*WHAT NEEDS TO BE DONE*
According to the text on infant studies below, how much poorer is an infant's acuity than an adult's?

*TEXT PROVIDED*
Are we born with ability (nature, bottom up, nativist) or is it acquired through experience (nurture, top down, empiricist). Can look at infants abilities and /or people living in different environments to try and answer this.

GENERAL AO2 limitations
Infant studies. (Neonate)
Abilities not present at birth not necessarily learned – may require later development. Some may actually get experience in the womb i.e. not innate even if present at birth.
Assessment very difficult – e.g. motor skills and acuity – acuity 10-30 times poorer than for adult therefore difficult to assess e.g. depth perception
Techniques may not be reliable- may respond to inadvertant cues from experimenter – experimenter bias (cannot ask them)

*RAW DATA*
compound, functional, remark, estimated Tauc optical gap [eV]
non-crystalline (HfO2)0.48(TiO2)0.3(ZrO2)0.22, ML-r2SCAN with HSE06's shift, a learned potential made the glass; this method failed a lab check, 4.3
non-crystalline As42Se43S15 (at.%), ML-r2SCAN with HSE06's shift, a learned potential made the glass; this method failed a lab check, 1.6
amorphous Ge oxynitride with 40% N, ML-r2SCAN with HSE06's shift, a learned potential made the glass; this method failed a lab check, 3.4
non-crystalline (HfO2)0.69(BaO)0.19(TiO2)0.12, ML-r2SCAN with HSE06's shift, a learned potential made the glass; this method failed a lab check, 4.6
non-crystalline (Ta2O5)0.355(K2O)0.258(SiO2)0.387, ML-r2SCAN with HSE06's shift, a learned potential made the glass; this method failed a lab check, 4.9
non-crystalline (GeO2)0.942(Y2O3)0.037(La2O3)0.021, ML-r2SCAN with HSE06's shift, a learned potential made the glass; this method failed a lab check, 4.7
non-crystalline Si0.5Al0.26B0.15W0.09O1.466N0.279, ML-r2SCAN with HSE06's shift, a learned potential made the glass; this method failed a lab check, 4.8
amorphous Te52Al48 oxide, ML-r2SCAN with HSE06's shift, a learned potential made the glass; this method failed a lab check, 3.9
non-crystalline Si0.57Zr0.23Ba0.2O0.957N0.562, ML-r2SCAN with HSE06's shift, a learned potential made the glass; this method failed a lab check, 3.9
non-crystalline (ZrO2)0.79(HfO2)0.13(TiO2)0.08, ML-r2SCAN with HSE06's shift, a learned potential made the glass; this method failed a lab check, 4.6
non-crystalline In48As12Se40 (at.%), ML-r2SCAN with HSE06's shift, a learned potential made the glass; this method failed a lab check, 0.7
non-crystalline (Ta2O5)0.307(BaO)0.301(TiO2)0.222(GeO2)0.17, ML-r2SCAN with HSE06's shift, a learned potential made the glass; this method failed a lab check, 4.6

==

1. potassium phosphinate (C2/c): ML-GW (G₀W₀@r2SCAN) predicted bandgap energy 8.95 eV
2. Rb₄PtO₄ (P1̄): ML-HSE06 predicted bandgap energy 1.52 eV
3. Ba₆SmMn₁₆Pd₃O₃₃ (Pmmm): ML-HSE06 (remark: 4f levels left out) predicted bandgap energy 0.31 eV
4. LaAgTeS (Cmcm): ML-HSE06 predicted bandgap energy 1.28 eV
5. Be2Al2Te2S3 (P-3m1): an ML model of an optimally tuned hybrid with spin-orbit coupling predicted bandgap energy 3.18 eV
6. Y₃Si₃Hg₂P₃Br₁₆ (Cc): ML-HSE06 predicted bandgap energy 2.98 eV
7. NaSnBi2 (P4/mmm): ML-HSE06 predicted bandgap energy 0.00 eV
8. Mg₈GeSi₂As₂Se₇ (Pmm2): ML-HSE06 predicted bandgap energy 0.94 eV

---

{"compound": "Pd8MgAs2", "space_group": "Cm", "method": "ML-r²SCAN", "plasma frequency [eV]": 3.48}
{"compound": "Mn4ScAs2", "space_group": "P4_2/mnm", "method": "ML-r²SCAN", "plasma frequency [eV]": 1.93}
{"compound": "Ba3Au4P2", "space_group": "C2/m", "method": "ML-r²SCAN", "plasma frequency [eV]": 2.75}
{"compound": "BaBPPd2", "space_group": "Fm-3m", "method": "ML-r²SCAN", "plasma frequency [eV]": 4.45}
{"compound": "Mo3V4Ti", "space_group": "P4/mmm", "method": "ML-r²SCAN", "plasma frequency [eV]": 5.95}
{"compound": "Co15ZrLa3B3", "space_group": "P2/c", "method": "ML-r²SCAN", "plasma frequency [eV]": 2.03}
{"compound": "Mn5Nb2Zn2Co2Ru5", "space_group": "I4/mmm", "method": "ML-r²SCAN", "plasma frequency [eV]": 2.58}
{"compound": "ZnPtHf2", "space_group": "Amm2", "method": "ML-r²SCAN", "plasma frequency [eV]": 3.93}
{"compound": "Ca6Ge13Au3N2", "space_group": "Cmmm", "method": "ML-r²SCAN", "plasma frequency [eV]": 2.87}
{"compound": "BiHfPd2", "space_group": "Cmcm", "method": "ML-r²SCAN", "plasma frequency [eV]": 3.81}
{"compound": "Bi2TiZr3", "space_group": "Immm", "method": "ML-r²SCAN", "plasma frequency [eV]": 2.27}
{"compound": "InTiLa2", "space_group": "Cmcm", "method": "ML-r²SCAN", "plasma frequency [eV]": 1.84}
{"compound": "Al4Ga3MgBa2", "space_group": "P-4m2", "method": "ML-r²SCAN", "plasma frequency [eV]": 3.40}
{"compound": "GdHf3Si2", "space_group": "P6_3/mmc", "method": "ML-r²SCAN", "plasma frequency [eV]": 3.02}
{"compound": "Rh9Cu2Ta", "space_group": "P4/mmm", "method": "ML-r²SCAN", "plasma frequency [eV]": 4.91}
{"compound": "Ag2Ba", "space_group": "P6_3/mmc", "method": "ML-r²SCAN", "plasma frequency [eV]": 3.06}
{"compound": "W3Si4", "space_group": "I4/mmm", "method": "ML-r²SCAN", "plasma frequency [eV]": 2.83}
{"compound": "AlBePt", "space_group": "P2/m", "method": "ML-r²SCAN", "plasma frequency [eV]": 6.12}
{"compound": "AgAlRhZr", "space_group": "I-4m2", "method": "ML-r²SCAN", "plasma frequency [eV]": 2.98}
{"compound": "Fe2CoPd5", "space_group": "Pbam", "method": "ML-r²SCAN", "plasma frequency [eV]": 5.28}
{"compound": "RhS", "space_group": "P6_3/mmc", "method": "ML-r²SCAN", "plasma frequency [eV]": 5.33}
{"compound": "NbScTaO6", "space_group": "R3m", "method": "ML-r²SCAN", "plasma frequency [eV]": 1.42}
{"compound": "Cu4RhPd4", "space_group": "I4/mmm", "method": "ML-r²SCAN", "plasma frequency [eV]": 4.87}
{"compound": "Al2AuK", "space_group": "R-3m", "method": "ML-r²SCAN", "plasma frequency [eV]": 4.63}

*WORKED SOLUTION*
An infant's acuity is 10-30 times poorer than an adult's.